Exercise prompt
Reproduce exactly, from the data that follows, the line with "31. YAuSi in", the line with "[PBEsol] weberite-type La3NbO7", and every line that lies between them.

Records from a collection
•••••

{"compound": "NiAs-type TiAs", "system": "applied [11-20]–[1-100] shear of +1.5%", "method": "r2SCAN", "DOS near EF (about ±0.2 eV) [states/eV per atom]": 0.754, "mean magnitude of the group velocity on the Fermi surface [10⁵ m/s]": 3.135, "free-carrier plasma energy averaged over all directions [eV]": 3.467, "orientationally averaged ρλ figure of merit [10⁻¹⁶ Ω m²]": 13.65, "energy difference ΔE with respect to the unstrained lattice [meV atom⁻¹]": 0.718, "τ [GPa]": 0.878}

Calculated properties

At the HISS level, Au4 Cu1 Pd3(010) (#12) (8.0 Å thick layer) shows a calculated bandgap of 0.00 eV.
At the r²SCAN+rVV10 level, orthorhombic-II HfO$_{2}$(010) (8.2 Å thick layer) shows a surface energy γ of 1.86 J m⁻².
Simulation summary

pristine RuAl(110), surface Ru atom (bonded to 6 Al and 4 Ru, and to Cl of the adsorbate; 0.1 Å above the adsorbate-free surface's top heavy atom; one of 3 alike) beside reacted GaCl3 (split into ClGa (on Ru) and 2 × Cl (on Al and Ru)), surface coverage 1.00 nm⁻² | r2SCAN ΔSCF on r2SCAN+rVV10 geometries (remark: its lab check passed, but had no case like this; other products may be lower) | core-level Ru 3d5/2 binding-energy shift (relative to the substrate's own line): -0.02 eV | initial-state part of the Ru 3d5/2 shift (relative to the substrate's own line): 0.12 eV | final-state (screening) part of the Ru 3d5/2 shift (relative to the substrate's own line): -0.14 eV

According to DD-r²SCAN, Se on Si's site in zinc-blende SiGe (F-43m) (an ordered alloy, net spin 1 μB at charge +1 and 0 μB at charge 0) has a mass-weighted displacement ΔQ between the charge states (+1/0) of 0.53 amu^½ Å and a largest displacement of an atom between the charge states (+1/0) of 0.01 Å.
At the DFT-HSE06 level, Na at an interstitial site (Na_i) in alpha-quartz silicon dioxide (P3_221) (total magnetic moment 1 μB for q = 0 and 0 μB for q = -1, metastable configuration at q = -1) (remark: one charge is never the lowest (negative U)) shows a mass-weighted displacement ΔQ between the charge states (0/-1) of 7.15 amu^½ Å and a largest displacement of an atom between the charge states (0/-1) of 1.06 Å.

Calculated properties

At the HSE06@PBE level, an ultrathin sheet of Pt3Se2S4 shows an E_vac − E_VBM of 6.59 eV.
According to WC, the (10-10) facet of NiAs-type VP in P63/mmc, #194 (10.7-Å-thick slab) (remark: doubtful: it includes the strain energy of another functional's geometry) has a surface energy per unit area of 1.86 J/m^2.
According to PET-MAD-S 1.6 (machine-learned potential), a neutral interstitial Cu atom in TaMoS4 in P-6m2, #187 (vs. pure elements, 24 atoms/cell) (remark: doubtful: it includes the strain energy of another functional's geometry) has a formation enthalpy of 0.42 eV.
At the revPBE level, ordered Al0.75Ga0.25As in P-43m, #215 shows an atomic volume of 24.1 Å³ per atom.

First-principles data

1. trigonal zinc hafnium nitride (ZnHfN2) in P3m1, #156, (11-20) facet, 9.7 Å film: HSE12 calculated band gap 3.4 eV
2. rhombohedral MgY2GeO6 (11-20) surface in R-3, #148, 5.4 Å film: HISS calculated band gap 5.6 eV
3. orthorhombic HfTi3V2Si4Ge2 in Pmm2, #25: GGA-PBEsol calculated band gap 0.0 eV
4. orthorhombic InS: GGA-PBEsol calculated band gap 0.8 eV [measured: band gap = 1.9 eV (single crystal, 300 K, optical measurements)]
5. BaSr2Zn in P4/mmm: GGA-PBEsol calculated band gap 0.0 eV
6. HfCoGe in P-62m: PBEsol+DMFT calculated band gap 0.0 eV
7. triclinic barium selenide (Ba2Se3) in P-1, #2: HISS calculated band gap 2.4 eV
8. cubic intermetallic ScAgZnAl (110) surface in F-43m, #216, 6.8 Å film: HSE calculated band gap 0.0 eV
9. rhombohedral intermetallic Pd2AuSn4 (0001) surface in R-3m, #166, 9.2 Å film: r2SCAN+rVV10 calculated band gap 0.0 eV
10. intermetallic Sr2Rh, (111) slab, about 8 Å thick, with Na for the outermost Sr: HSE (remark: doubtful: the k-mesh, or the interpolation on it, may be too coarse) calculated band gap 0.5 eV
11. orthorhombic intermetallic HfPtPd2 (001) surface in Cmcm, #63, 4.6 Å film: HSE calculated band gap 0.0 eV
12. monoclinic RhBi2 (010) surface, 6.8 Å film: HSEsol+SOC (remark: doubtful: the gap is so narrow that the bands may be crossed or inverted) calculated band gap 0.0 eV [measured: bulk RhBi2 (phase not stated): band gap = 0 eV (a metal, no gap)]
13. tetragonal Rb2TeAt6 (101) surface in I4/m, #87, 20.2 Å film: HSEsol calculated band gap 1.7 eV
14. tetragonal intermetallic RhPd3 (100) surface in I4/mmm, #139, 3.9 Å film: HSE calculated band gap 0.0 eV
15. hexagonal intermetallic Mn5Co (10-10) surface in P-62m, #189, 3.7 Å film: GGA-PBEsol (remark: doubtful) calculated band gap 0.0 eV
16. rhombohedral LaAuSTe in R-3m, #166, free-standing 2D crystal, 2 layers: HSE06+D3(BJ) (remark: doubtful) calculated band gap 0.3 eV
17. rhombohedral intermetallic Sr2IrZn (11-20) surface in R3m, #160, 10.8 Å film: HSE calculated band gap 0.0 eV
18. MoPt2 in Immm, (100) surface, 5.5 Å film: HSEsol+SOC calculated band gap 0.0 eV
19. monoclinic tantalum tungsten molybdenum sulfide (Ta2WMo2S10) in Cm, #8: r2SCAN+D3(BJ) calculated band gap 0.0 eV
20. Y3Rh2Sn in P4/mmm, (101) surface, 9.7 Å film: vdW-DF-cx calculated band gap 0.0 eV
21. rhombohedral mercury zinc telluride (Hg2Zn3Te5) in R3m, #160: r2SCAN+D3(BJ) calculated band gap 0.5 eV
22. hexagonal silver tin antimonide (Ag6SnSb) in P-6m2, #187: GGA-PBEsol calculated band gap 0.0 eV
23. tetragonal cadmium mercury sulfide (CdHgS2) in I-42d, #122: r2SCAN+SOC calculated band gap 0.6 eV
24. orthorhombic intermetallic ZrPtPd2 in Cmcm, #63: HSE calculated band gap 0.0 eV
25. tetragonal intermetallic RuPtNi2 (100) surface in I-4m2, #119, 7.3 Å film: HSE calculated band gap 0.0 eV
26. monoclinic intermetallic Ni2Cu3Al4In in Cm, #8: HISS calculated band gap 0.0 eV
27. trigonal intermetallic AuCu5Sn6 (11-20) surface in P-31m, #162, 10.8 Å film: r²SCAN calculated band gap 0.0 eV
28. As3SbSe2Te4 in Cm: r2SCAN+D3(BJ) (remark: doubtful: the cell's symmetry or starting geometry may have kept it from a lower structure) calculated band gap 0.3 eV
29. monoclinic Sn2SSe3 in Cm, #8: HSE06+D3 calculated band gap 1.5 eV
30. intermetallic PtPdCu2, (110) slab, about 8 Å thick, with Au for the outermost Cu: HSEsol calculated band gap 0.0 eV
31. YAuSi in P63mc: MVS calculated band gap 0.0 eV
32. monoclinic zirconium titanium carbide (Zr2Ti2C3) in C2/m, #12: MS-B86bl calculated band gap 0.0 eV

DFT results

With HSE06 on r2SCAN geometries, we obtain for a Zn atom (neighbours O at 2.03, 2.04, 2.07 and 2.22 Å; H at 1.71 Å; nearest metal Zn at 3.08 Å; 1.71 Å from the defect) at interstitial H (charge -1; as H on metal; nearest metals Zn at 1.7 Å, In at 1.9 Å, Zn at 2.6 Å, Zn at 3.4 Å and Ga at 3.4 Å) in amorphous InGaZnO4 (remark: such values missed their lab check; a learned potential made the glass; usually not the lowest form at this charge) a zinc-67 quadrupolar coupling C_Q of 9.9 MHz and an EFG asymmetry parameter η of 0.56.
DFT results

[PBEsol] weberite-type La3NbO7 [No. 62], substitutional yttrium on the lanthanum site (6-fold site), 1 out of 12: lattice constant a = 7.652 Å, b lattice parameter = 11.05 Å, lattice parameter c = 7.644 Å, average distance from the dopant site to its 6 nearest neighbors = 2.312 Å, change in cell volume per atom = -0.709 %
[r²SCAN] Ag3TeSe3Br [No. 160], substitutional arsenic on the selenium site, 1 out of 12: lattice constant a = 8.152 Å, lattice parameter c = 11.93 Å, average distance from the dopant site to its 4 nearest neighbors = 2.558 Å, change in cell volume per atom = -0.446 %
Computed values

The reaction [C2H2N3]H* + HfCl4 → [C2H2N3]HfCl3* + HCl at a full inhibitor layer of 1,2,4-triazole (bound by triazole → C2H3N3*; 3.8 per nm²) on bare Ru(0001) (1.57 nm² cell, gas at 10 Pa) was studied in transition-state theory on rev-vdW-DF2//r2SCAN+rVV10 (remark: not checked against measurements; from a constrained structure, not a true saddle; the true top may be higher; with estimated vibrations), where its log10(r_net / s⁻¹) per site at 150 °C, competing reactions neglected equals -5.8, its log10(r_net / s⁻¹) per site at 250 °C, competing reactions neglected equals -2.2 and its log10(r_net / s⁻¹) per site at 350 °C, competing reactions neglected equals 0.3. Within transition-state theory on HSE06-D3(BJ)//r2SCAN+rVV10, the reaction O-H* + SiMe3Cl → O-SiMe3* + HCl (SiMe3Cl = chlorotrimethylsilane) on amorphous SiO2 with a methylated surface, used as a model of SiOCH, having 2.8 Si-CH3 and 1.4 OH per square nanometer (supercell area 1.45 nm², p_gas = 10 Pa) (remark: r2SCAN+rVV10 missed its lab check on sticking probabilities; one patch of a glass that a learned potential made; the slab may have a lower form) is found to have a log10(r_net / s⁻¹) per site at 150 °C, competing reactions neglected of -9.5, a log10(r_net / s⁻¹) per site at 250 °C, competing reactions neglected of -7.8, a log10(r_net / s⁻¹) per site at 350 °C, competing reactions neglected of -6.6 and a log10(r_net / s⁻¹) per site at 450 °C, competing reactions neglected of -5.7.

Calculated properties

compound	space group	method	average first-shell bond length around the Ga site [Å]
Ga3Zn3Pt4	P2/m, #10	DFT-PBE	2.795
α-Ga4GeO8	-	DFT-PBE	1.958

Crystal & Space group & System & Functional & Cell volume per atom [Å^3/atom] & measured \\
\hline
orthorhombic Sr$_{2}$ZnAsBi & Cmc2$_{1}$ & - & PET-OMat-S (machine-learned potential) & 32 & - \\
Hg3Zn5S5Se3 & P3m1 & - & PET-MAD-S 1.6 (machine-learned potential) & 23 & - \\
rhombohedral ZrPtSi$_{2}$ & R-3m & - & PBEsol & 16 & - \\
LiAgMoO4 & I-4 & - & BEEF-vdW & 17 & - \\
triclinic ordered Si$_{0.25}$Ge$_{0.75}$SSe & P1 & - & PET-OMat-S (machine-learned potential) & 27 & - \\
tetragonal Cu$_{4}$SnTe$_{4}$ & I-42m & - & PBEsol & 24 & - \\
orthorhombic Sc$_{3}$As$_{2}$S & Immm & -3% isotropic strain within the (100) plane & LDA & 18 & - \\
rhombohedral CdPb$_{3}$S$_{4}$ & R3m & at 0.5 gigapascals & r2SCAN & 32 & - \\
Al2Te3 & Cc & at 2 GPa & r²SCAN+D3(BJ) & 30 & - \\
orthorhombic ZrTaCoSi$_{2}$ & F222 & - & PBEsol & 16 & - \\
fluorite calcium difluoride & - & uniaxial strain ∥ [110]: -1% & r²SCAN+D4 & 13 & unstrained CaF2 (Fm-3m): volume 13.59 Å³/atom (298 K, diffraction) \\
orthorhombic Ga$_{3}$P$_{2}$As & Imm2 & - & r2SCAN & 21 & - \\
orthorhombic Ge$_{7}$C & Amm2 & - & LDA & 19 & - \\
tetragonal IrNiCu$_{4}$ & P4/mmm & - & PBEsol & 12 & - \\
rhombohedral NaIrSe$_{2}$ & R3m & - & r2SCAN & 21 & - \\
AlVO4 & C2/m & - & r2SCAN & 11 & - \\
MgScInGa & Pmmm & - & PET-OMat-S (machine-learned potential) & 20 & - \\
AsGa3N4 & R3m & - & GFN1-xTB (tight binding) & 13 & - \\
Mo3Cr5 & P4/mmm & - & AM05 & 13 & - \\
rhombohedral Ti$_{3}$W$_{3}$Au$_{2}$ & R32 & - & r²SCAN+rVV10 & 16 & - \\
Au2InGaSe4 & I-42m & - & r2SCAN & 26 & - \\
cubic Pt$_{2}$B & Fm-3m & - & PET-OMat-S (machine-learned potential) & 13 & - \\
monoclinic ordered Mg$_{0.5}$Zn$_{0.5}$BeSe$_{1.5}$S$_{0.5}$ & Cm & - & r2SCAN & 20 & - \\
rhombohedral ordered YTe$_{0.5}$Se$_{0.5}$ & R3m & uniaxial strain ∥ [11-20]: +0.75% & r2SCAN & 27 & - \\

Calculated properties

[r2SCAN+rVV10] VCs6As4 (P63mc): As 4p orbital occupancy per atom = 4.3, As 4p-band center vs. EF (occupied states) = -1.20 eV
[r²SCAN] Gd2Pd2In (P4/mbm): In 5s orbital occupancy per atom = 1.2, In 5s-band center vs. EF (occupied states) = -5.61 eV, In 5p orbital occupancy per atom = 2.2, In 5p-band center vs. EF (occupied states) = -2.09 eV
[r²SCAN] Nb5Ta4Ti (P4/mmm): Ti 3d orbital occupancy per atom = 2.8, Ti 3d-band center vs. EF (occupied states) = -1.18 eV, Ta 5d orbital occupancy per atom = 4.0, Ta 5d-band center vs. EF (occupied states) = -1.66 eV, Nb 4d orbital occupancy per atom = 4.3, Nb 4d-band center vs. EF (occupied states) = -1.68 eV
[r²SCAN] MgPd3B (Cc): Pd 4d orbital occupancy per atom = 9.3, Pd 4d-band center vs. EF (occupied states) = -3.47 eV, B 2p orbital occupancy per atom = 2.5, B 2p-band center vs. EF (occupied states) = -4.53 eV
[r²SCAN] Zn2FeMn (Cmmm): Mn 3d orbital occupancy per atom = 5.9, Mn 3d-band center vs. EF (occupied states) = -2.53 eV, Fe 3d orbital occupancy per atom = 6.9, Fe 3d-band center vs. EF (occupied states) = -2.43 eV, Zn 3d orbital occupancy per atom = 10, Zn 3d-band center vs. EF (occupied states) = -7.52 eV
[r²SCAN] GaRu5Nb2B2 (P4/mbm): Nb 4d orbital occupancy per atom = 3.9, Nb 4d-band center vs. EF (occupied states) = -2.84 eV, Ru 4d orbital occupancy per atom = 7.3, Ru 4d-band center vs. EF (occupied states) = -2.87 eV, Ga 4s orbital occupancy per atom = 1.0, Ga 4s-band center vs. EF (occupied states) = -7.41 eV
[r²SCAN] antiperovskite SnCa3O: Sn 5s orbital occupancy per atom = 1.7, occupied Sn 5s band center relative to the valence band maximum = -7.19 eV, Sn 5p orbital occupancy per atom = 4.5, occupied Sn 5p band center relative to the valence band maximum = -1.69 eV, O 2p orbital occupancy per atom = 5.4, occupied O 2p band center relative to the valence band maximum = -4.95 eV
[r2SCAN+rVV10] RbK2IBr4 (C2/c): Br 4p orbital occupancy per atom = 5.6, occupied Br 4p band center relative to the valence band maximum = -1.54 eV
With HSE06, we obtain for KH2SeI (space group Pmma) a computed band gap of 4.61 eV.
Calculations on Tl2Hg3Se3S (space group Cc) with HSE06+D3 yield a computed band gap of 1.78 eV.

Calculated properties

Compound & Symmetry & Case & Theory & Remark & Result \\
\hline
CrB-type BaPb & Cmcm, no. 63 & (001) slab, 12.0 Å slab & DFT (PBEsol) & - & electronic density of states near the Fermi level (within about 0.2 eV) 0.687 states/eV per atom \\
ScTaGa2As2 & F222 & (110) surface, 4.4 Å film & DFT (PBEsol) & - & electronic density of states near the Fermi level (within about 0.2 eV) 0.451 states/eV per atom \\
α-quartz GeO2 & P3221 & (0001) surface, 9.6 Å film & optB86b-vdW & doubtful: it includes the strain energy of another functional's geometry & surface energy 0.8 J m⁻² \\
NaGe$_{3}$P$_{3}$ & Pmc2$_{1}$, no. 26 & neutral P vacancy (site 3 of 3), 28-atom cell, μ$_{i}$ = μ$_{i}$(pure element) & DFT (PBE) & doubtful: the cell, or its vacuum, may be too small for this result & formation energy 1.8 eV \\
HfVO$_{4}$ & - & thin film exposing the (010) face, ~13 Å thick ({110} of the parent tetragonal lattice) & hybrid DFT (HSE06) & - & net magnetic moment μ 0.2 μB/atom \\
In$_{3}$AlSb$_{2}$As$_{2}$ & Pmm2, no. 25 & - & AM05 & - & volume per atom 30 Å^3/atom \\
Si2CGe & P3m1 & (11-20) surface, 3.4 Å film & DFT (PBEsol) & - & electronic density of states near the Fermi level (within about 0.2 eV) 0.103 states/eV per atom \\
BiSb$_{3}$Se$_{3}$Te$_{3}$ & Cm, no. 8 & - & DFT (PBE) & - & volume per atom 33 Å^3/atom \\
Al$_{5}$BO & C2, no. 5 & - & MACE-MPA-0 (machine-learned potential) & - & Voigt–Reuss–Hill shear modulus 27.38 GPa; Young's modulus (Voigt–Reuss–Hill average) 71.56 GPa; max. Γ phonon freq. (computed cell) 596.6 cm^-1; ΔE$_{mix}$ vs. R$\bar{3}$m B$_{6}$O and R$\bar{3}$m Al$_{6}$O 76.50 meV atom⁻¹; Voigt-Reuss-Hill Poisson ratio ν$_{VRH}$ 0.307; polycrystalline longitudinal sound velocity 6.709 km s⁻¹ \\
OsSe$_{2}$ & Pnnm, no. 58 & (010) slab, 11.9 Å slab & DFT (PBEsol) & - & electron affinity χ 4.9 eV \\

•••••

Finished task
31. YAuSi in P63mc: MVS calculated band gap 0.0 eV
32. monoclinic zirconium titanium carbide (Zr2Ti2C3) in C2/m, #12: MS-B86bl calculated band gap 0.0 eV

DFT results

With HSE06 on r2SCAN geometries, we obtain for a Zn atom (neighbours O at 2.03, 2.04, 2.07 and 2.22 Å; H at 1.71 Å; nearest metal Zn at 3.08 Å; 1.71 Å from the defect) at interstitial H (charge -1; as H on metal; nearest metals Zn at 1.7 Å, In at 1.9 Å, Zn at 2.6 Å, Zn at 3.4 Å and Ga at 3.4 Å) in amorphous InGaZnO4 (remark: such values missed their lab check; a learned potential made the glass; usually not the lowest form at this charge) a zinc-67 quadrupolar coupling C_Q of 9.9 MHz and an EFG asymmetry parameter η of 0.56.
DFT results

[PBEsol] weberite-type La3NbO7 [No. 62], substitutional yttrium on the lanthanum site (6-fold site), 1 out of 12: lattice constant a = 7.652 Å, b lattice parameter = 11.05 Å, lattice parameter c = 7.644 Å, average distance from the dopant site to its 6 nearest neighbors = 2.312 Å, change in cell volume per atom = -0.709 %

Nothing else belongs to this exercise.